While most Americans would claim to never watch or care about soccer, television ratings would seem to differ. According to Nielsen ratings, the 2010 World Cup final drew more than 24 million total viewers in the U.S. — a record for soccer. And the U.S.-Mexico World Cup qualifier Sept. 10, 2013 drew a 1.9 rating — again, the highest for a World Cup qualifier in U.S. history.

These are great signs for the increasing popularity of soccer in the United States. But soccer is still not covered or viewed as one of the major sports. However, this may change after the 2014 World Cup depending on the success of the U.S. men’s national team.

The 2-0 victory for the U.S. over Mexico Sept. 10 clinched a seventh-straight World Cup appearance for the team — something not even powerhouses such as England, France or the Netherlands have accomplished.

Yes, the U.S. does not face the same level of competition in the CONCACAF region that many of the European or South American teams face, but qualifying for the World Cup is an impressive feat in any region.

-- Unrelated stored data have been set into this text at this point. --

Calculated properties

methyl-terminated amorphous SiO₂ with residual OH (2.8 Si-CH₃ and 1.4 OH per nm²), a model of SiOCH, reaction O-H* + HfCp(NMe2)3 → O-Hf(NMe2)3* + CpH (HfCp(NMe2)3 = (cyclopentadienyl)tris(dimethylamido)hafnium), 1.45 nm² surface unit cell, gas-phase pressure of 10 Pa by transition-state theory on r²SCAN+rVV10 (remark: this method missed its lab check on sticking probabilities; one patch of a glass that a learned potential made; the slab may have a lower form; with estimated vibrations) => log10 of the net rate per site in s⁻¹ at 150 °C, ignoring competing reactions -4.8, log10 of the net rate per site in s⁻¹ at 250 °C, ignoring competing reactions -4.5, log10 of the net rate per site in s⁻¹ at 350 °C, ignoring competing reactions -4.3, log10 of the net rate per site in s⁻¹ at 450 °C, ignoring competing reactions -4.1
InGaZnO4 (R3m) with Sn on 25% of the In sites (3.1×10²¹ cm⁻³), crystal with Ga and Zn in separate layers, periodic array of neutral dopants, at the undoped r2SCAN lattice, no spin-orbit coupling by r²SCAN (remark: not checked against measurements) => free-electron count per dopant 1
polar orthorhombic (Pca21) Hf₀.₅Zr₀.₅O₂ with Mg on 9.38% of the cation sites and compensating vacancies on 4.69% of the O sites, σ = 0, Zr₁₅Hf₁₄Mg₃O₆₁ SQS (one configuration), homogeneous P reversal through P4_2/nmc by HSE06 on r²SCAN+rVV10 geometries (remark: not checked against measurements; the reversed state isn't stable) => barrier to reach the tetragonal phase 8.6 meV per formula unit
K atom inserted into amorphous La₂Si₂O₇, Fermi level at the middle of the band gap by DD-PBE0 on r²SCAN geometries (remark: not checked against measurements; a learned potential made the glass) => ground-state charge state 1 e
adsorbed BCl₂ on Ru(0001) with preadsorbed B at 23.6 atoms/nm², in-plane cell area 1.02 nm² by RPBE//rev-vdW-DF2 (remark: the same calculation in rev-vdW-DF2 missed its lab check on clean surfaces; the layer has a lower arrangement that the search missed; the search may have missed a lower arrangement of the layer) => ΔEf (vs. HCl(g), BH₃(g), H₂(g)) -2.10 eV
hexagonal NbSi₂ (niobium disilicide) in P6₄22, (101̄1) facet, outer planes as cut: Si/Si/Si/Si at depths of 0.0/0.6/0.7/1.3 Å by r²SCAN+rVV10//rev-vdW-DF2 (remark: not checked against measurements) => specific surface energy (at mid-range chemical potentials) 2.4 J m⁻²
the reaction Ru(CH2C(CH)CH2)(CO)3* → Ru(CO)3* + CH2C(CH)CH2* on Al-terminated RuAl(100) by harmonic transition-state theory on rev-vdW-DF2 (remark: this method missed its lab check on barriers) => log10(kf/s⁻¹) at 200 °C 8.9, log10(kf/s⁻¹) at 300 °C 9.7, log10(kf/s⁻¹) at 400 °C 10.3, base-10 logarithm of the per-site reverse rate constant in s⁻¹ at 300 °C and unit coverages 2.2
thiophene adsorbed on bare β-Mo2N(001), coverage 0.69 per nm², intact by r²SCAN+rVV10 (remark: the surface is metastable, as it has a lower form) => distortion energy of the surface on adsorption 0.71 eV, deformation energy of the adsorbate 2.36 eV, interaction energy between the deformed adsorbate and the deformed surface -5.99 eV, nonlocal correlation contribution to the adsorption energy (dispersion) -0.59 eV
reaction [RuCl2(CO)3]2(g) + 5/3 Si3H8(g) → Ru2Si3(s) + 2 SiCl2(g) + 6 CO(g) + 20/3 H2(g) by optB88-vdW//rev-vdW-DF2 (remark: this method missed its lab check, putting depositions too far uphill) => electronic reaction energy ΔEr 2.59 eV, reaction free energy at 200 °C with each gas at 1 bar -5.49 eV, reaction free energy at 300 °C with each gas at 1 bar -7.01 eV, reaction free energy at 400 °C with each gas at 1 bar -8.52 eV
the reaction Ir(Me-amd)(CO)* → Ir(Me-amd)* + CO* on Al/Ir-terminated IrAl(110), Me-amd: N,N'-dimethylacetamidinate by harmonic transition-state theory on rev-vdW-DF2 (remark: this method missed its lab check on barriers) => log10(kf/s⁻¹) at 200 °C 1.1, log10(kf/s⁻¹) at 300 °C 3.2, log10(kf/s⁻¹) at 400 °C 4.6, base-10 logarithm of the per-site reverse rate constant in s⁻¹ at 300 °C and unit coverages 4.8
gas-phase oxidative addition Rh(C2H4)2(acac) + NH3 → RhH(C2H4)2(acac)(NH2), acac: acetylacetonate by r²SCAN-D4//ωB97X-D3(BJ) (remark: the same calculation in ωB97M-V missed its lab check on activation energies) => enthalpy barrier at 298 K with respect to the free reactants on the singlet potential energy surface 139.7 kJ mol⁻¹
native oxide of molybdenum, modeled as amorphous MoO₃ with 4.1 OH per nm², MoCl5 adsorbed on a full inhibitor layer of aniline (bound by aniline + OH* → C6H6N* + H2O; 2.7 per nm²), 1.46 nm² surface unit cell, gas-phase pressure of 10 Pa by transition-state theory on r²SCAN+rVV10 (remark: not checked against measurements; one patch of a glass that a learned potential made; with estimated vibrations) => log10 of the fractional coverage of physisorbed or chemisorbed intact molecules in equilibrium with the gas at 400 °C, not counting reactions -5.6
amorphous InGaZnO4 with 6.9 OH per nm², band of the bend of OH bonded to In and Zn (mixed with the bend of OH bonded to two Zn; the lower in wavenumber of 2 such; one mode per cell), 1.2 nm² cell by r²SCAN+rVV10 (remark: such values missed their lab check in r2SCAN+rVV10; one small patch, and a learned potential made the glass) => harmonic vibrational frequency 602 cm-1, harmonic wavenumber after deuteration (H → D) 458 cm-1
a-InGaZnO (In:Ga:Zn = 2:3:1), In atom (bonded to 6 O; to 5 O without the defect; 2.89 Å from the defect) at interstitial H (charge -1; as a hydroxyl; nearest metals Ga at 2.5 Å, Ga at 2.6 Å, Ga at 2.6 Å, In at 2.9 Å and In at 2.9 Å) by LAK on r²SCAN geometries (remark: such values missed their lab check, which had only other elements; a learned potential made the glass; it may ionize in a larger cell; metals trap two of the electrons, and in HSE06 such forms are almost never as stable as charge +1) => ¹¹⁵In C_Q 121 MHz
amorphous gallium zinc oxide with an atomic Ga:Zn ratio of 2:1, Ga atom (bonded to 4 O at 1.81 to 1.87 Å), undefected host, quenched structure no. 2 by LAK on r²SCAN geometries (remark: such values missed their lab check; a learned potential made the glass) => NQCC C_Q for Ga-71 16.0 MHz
SiClF₃ adsorbed on the Si-terminated NiSi₂(111) surface by optB88-vdW//rev-vdW-DF2 (remark: the same calculation in rev-vdW-DF2 missed its lab check on binding energies) => harmonic Gibbs free energy of adsorption at 10 Pa and 200 °C 0.82 eV, harmonic Gibbs free energy of adsorption at 10 Pa and 300 °C 1.04 eV, harmonic Gibbs free energy of adsorption at 10 Pa and 400 °C 1.27 eV
a-HfO₂ slab with 6.7 surface OH per nm², reaction C3H9OSi* + H* → C3H10OSi at a full inhibitor layer of methoxytrimethylsilane (bound by SiMe3(OMe) + H* → SiC3H9* + CH4O; 2.5 per nm²), A = 1.19 nm² per cell by r²SCAN+rVV10 (remark: one patch of a glass that a learned potential made) => Bader charge on the reacting Hf atom in the transition state 2.73 e, Bader charge on the reacting H atom in the transition state 0.64 e
SiH₂F₂* on Mo(111) by RPBE//rev-vdW-DF2 (remark: the same calculation in rev-vdW-DF2 missed its lab check on binding energies; some starts fell apart, so it may be short-lived) => harmonic Gibbs free energy of adsorption at 10 Pa and 200 °C 0.32 eV, harmonic Gibbs free energy of adsorption at 10 Pa and 300 °C 0.57 eV, harmonic Gibbs free energy of adsorption at 10 Pa and 400 °C 0.81 eV
S at the Rh(111)/TaN(0001) coincidence interface with N-terminated WC-type TaN, area per solute 1.00 nm², supercell with 16:13 surface cells, rotation angle 13.9°, in-plane strains in TaN of 1.5% and 1.5% by r²SCAN (remark: this method missed its lab check; an idealized interface, with no sites tried inside the TaN; the fracture surfaces are metastable; the host has moments that may be an artifact) => solute-induced change in the work of separation per solute atom in the Rice-Wang model, solute on the TaN side after fracture (negative = embrittling) -1.07 eV, segregation-induced change in W_sep per unit area (solute staying on the TaN fracture surface) -0.17 J m⁻²
the transition state of the gas-phase oxidative addition Ni(PF3)3 + HCl → NiHCl(PF3)3, singlet path by ωB97X-D3(BJ) => magnitude of the imaginary vibrational frequency 658 cm-1, sum of Hirshfeld atomic charges Σq over the fragment from reactant 1 0.16 e
trigonal Ta₂C (ditantalum carbide) in P3̄m1, Al substituting for Ta, rich conditions defined by equilibrium with the elemental solids or by vacancy formation energies falling to zero, other intermetallic or compound phases disregarded by optB86b-vdW on r²SCAN geometries (remark: not checked against measurements) => Al impurity formation energy in the Ta-rich limit, referenced to bulk Al 1.75 eV, Al impurity formation energy in the C-rich limit, referenced to bulk Al 0.75 eV
B20 cobalt monosilicide in P2₁3, In substituting for Si by GGA-PBEsol (remark: not checked against measurements) => trace of the relaxation volume tensor 9.7 Å³, slope of the defect formation energy versus biaxial strain in the (001) plane (tensile positive) -177 meV/%, slope of defect formation energy vs. axial tensile strain, uniaxial stress in the [100] direction -64 meV/%
amorphous In-Ga-Zn oxide (In:Ga:Zn = 4:1:1), O vacancy (charge +1; the missing O was bonded to 2 In and 1 Ga; nearest metals In at 1.5 Å, Ga at 2.6 Å, In at 2.7 Å, Zn at 3.2 Å and In at 4.7 Å) by r²SCAN (remark: not checked against measurements; a learned potential made the glass; this form is never the stable one in HSE06) => overall ESR hyperfine broadening from In, Ga and H nuclei (standard deviation σ) 637.1 mT, root-mean-square width of the entire electron spin resonance spectrum arising from indium, gallium and hydrogen hyperfine interactions (neglecting the nucleus that broadens it most) 9.2 mT, spin participation ratio (as a fraction of a cell of about 170 atoms) 0.023
Rh(cod)Cp adsorbed on Rh(111) precovered with 7.6 O per nm², 1.57 nm² cell, cod: 1,5-cyclooctadiene by rev-vdW-DF2 (remark: the search may have missed a lower arrangement of the layer) => Bader charge on the adsorbate (net) 0.51 e, adsorption-induced work function change -1.76 eV, highest harmonic wavenumber of the adsorbate 3150 cm-1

While the U.S. is not able to challenge itself consistently in CONCACAF, manager Jurgen Klinsmann has scheduled very difficult friendlies, and the team has been able to hold its own versus top quality teams from Europe. A 4-3 victory over then second-ranked Germany in May sparked a record 12 match-winning streak, which also included a Gold Cup title and a win at previously 13th-ranked Bosnia-Herzegovina.

The players for the national team have also challenged themselves across some of the toughest leagues in Europe. Michael Bradley, Jozy Altidore and Clint Dempsey are just a few of the Americans who have made a tremendous impact at the top tier of European soccer in countries such as England, Italy and the Netherlands.

No longer is the U.S. a laughing stock in world soccer, but with world-class players, an experienced manager and increased fan support, the team rightfully has high expectations for the 2014 World Cup. So maybe it is time for Americans to get behind their national team and give the beautiful game the chance it deserves.